● WORK TO COMPLETE:
Using the FACETS of Faith post, answer these questions.
1. Which people, along with a special guest, does the post say will share thoughts later?
2. What does the writer call the most excruciating thing to happen to her?
3. How often did the writer talk with the woman who was so generous with her time, and for how long?

------ PAGE EXCERPT ------

Hello friend, welcome to FACETS of Faith! We’re so glad you popped in to see what’s happening this month. As usual, the team kicks around the deeper, more personal thoughts from several perspectives. Have you ever wondered if it’s safe to be really you in your relationships or the people in your world? Yeah, we sometimes wonder the same thing! This week, I gotta be me. Come back for thoughts from Tracy, Megan, and our special guest.
It’s time I (Jennifer) let you in on a little secret: I’ve got skillz, with a Z. In 2015 I knew it, and the other Facets knew it, too. My top writerly skill just might be—writing myself out of a piece. I tried leaning in years ago, and I’m still trying. So, this is me being honest and vulnerable; you are free to embrace it, engage, or make a quick exit stage left. FACETS was intended to be a safe space for each of us to be unique and genuine! If I’m going to be really me, I hope you’ll be authentically you.
The most excruciating thing to happen to me was that a best friend moved away. Black, mascara-tainted tears ran down my face. I “ugly-cried” for hours. I couldn’t imagine life without her. I was pretty sure I’d die. (It was junior high, after all.)
Relationship is Connection
Once upon a time I was fine with chit-chat involving the weather; a few happy, sound-bite quips; and a slow, casual swim in the relational shallow end. I wasn’t the only one. Everybody was doing it! Until they weren’t.
If you and I chatted over coffee long enough, the casual conversation would eventually turn and take a dive below the surface, but that’s new. I don’t think I “settle” in relationships anymore.
Each woman I know is unique, and our point of connection is, too. One friend was willing to be my first Christian friend, and she shared her time, wisdom, and her home. Another friend shared her story, and it changed my life. One woman was so generous with her time, we talked almost daily for years. One relationship taught me about relationship, and I’m so grateful!

------ PROVIDED DATA ------

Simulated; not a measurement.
{"formula": "CaMg2Pd4Sn", "space_group": "R-3m", "property": "relaxed structure and formation energy", "method": {"name": "r²SCAN", "program": "dft", "known_error": "On alloys and other crystals with few anions or none in our tests, it missed measured formation enthalpies by 0.05 eV per atom and volumes by 1.5% on average. Its competing phases and elements may have used any of our builds. Put on one zero, their energies agreed within 0.13 meV per atom in nine of ten, but about one magnetic run in fifty ended in another state."}, "notes": ["A learned potential took the relaxation's first steps, and DFT finished it. No distortion of lower symmetry was looked for, except any that an order of spins or orbitals brings, so the crystal may be unstable against one.", "The values with spin–orbit coupling rest on a further run, with no atom moved. All the others leave it out.", "The hull is built from a list of measured and predicted phases of these elements, in the same method. Most of those were relaxed by a learned potential and then loosely by DFT, which in a few left the potential's cell as it was.", "In our tests the cohesive energies of 22 transition metals missed by 0.4 eV per atom on average, and a compound carries its elements' errors in proportion.", "The states at the Fermi level are averaged over about 0.1 eV.", "A label such as Pd1 counts that element's sites, in the structure's order.", "Our list of phases has no other structure of this formula, so none was compared.", "r²SCAN puts grey tin, the reference for Sn, about 0.1 eV per atom too far below white tin, the metal (against the real difference in Mehl et al., arXiv:2010.07168). So a metal's formation energy can be about 0.1 eV too high for each Sn atom, as our fit to measured intermetallics also finds, with a wide scatter. That changes its energy above the hull only where elemental Sn is a competing phase."], "structure": {"cell": {"a": 4.64, "c": 22.69}, "sites": [["Ca", "3a", 0, 0, 0], ["Mg", "6c", 0, 0, 0.25], ["Pd", "6c", 0, 0, 0.1303], ["Pd", "6c", 0, 0, 0.3818], ["Sn", "3b", 0, 0, 0.5]], "relaxed_in": "r²SCAN", "before_relaxation": {"source": "a calculated one from the Alexandria database", "space_group": "R-3m", "cell": {"a": 4.677, "c": 22.835}, "sites": [["Ca", "3a", 0, 0, 0], ["Mg", "6c", 0, 0, 0.2505], ["Pd", "6c", 0, 0, 0.1303], ["Pd", "6c", 0, 0, 0.3813], ["Sn", "3b", 0, 0, 0.5]]}}, "values": {"formation_energy_eV_per_atom": -0.653, "energy_above_hull_meV_per_atom": 94, "cohesive_energy_eV_per_atom": 3.8, "band_gap_eV": 0.0, "states_at_fermi_level_per_eV_per_atom": 0.32, "unenhanced_sommerfeld_coefficient_mJ_per_K2_per_mol_of_atoms": 0.77, "density_g_per_cm3": 7.45, "volume_Å3_per_atom": 17.63, "magnetic_order": "none", "formation_energy_with_spin_orbit_eV_per_atom": -0.647, "band_gap_with_spin_orbit_eV": 0.0, "states_at_fermi_level_with_spin_orbit_per_eV_per_atom": 0.33, "dimensions_of_bonding": 3, "is_polar": false, "nearest_neighbours_Å": {"Pd–Sn": 2.68, "Mg–Pd": 2.72, "Ca–Pd": 2.9}, "neighbours": {"Ca": "8 Pd (6 at 2.90 and 2 at 2.96 Å) and 6 Mg at 3.28 Å", "Mg": "8 Pd at 2.72 to 2.99 Å, 3 Sn at 3.28 Å and 3 Ca at 3.28 Å", "Pd1": "4 Mg (1 at 2.72 and 3 at 2.88 Å), 3 Sn at 2.80 Å, 1 Ca at 2.96 Å and 6 Pd (3 at 3.15 and 3 at 3.26 Å)", "Pd2": "1 Sn at 2.68 Å, 4 Mg (3 at 2.79 and 1 at 2.99 Å), 3 Ca at 2.90 Å and 3 Pd at 3.26 Å", "Sn": "8 Pd (2 at 2.68 and 6 at 2.80 Å) [cube]"}, "lowest_mixture_of_other_formulas": [{"formula": "MgPd", "space_group": "Pm-3m", "share_of_atoms": 0.375, "formation_energy_eV_per_atom": -0.717, "structure_is_from": "the Materials Project"}, {"formula": "Mg2Pd5Sn", "space_group": "Pbam", "share_of_atoms": 0.25, "formation_energy_eV_per_atom": -0.673, "structure_is_from": "Alexandria"}, {"formula": "Ca2Pd3Sn", "space_group": "R-3m", "share_of_atoms": 0.188, "formation_energy_eV_per_atom": -0.806, "structure_is_by_analogy": true}, {"formula": "CaPdSn", "space_group": "Pnma", "share_of_atoms": 0.188, "formation_energy_eV_per_atom": -0.843, "structure_is_from": "the Materials Project"}], "energy_above_that_mixture_meV_per_atom": 94}, "notes_on_the_results": {"notes": ["The formation energy is relative to fcc Ca, hcp Mg, fcc Pd (ferromagnetic in r²SCAN, unlike the real metal; the moments lower that metal by about 10 meV per Pd atom) and grey Sn.", "No lower state came from starting with parallel spins."]}, "run_times": {"relaxation_and_ground_state": ["The learned potential PET-MAD, first guess at the structure, which DFT may not use (8 atoms): 17 s on 4 vCPUs (AMD EPYC).", "r²SCAN single point, 5 runs (8 atoms): from 6 s (256 k-points, light settings) to 20 s (256 k-points, spin-polarised, light settings) on 4 vCPUs, summing to 63 s.", "r²SCAN relaxation (8 atoms, 256 k-points, 4 steps): 19 s on 4 vCPUs (Intel Xeon).", "r²SCAN single point with band energies (8 atoms, 392 k-points, bands at 154 k-points): 8 s on 16 vCPUs (AMD EPYC).", "r²SCAN single point with density of states (8 atoms, 196 k-points, 1,568-point k-mesh for the density of states): 16 s on 4 vCPUs (AMD EPYC).", "r²SCAN+SOC single point with density of states (8 atoms, 196 k-points, 1,568-point k-mesh for the density of states): 22 s on 16 vCPUs (AMD EPYC).", "Together these used 16 vCPU-minutes."]}}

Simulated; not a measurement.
{"formula": "CaZrCl6", "space_group": "C2/m", "property": "one free layer's structure and bands, and the energy to peel it off the crystal", "method": {"name": "r²SCAN+rVV10, with HSE06 for the gap that is marked so", "program": "dft", "known_error": "In our tests its exfoliation energies lay within the wide scatter of measurements for three crystals and 35% under the one measurement for a fourth, the gaps of 11 monolayers were on average a fifth narrower than tunnelling spectra give on a substrate (which itself narrows them), and the ionisation energies of three dichalcogenides were within 0.15 eV of the usual values on a substrate, so that with the narrow gaps their affinities came out 0.4 to 0.6 eV too large, while wide-gap BN's ionisation energy was 1.5 eV too small. Those tests were all without HSE06."}, "notes": ["Here k is in the reciprocal vectors of the layer's cell.", "The layer's values leave out spin–orbit coupling.", "The shortest contact between the crystal's layers is Cl–Cl.", "The layer was relaxed with about 14 Å of vacuum between its images, keeping its symmetry, and wasn't tested for distortions or unstable vibrations. Its cell is converged to about 0.3% by its stress, with any steps made between relaxations in fixed cells.", "The space group and the ground state are the bulk crystal's, as are the sizes of the errors in the later notes, though their warnings about the method hold for the layer too.", "The remaining notes are on the crystal's structure and ground state.", "The gap of a halide in r²SCAN+rVV10 is typically 25 to 35% too narrow, by our tests."], "caution": "Some of these results are doubtful; see the notes after them.", "values": {"exfoliation_energy_meV_per_Å2": 11.8, "exfoliation_energy_meV_per_atom": 59, "layer_band_gap_eV": 3.81, "layer_gap_is_direct": true, "layer_valence_top_at": "k = (0.5, −0.5)", "layer_conduction_bottom_at": "k = (0.5, −0.5)", "layer_band_gap_hse06_eV": 4.72, "layer_ionisation_energy_eV": 8.18, "layer_electron_affinity_eV": 4.37, "layer_magnetic_order": "none", "layer_thickness_between_outermost_nuclei_Å": 3.48, "layer_strain_when_freed_percent": {"least": -0.7, "greatest": 0.6}, "layer_spacing_in_the_crystal_Å": 5.42, "shortest_contact_between_layers_Å": 3.69}, "structure": {"free_layer": {"layer_group_in_its_standard_setting": "cmmm", "cell": {"a": 6.473, "b": 6.473, "gamma": 106.56}, "columns": ["element", "x", "y", "height_Å"], "atoms": [["Ca", 0.0, 0.0, 0.0], ["Zr", 0.5, 0.5, 0.0], ["Cl", 0.2717, 0.2717, -1.738], ["Cl", 0.7283, 0.7283, -1.738], ["Cl", 0.2626, 0.7375, 0.0], ["Cl", 0.7375, 0.2626, 0.0], ["Cl", 0.2717, 0.2717, 1.738], ["Cl", 0.7283, 0.7283, 1.738]], "relaxed_in": "r²SCAN+rVV10"}, "bulk_crystal": {"cell": {"a": 6.51, "b": 10.834, "c": 6.433, "beta": 106.38}, "sites": [["Ca", "2a", 0, 0, 0], ["Zr", "2d", 0, 0.5, 0.5], ["Cl", "4i", 0.2519, 0, 0.7264], ["Cl", "8j", 0.2204, 0.3399, 0.7363]], "relaxed_in": "r²SCAN+rVV10", "starting_structure": "a calculated one from the Alexandria database"}}, "ground_state": {"method": "r²SCAN+rVV10", "program": "dft", "energy_above_hull_meV_per_atom": 15, "magnetic_order": "none"}, "notes_on_the_results": {"notes": ["Where the edges lie is less sure than the gap, since other valleys may come close.", "In HSE06, by the DFT code, at the same positions and without spin–orbit coupling, the layer's gap is 4.72 eV, direct or nearly so. The crystal's gap in HSE06 is 4.59 eV.", "The remaining notes are on the crystal's structure and ground state.", "Another structure of this formula, one from Alexandria in space group R-3, lies 10 meV per atom below the crystal."]}, "run_times": {"this_property": ["r²SCAN+rVV10 single point, 7 runs (8 atoms): from 12 s to 17 s (both of those: 80 k-points) on 4 vCPUs (Intel Xeon), summing to 1.7 min.", "r²SCAN+rVV10 relaxation in a fixed cell, 5 runs (8 atoms, 16 k-points, cell with vacuum): from 7 s (4 steps) to 12 s (5 steps) on 16 vCPUs (Intel Xeon), summing to 49 s.", "r²SCAN+rVV10 single point with band energies (8 atoms, 16 k-points, bands at 34 k-points, cell with vacuum): 14 s on 16 vCPUs (Intel Xeon).", "r²SCAN+rVV10 single point with band energies (8 atoms, 16 k-points, bands at 9 k-points, cell with vacuum): 29 s on 4 vCPUs (Intel Xeon).", "HSE06 single point with band energies (8 atoms, 12 k-points, bands at 2 k-points, cell with vacuum): 20 s on 32 vCPUs (Intel Xeon).", "HSE06 single point with band energies (8 atoms, 3×3×3 k-mesh, bands at 3 k-points): 10 s on 16 vCPUs (Intel Xeon).", "Together these used 39 vCPU-minutes."]}}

------

● RESPONSE TO THIS EXERCISE:
1. Tracy and Megan.
2. A best friend moved away.
3. Almost daily, for years.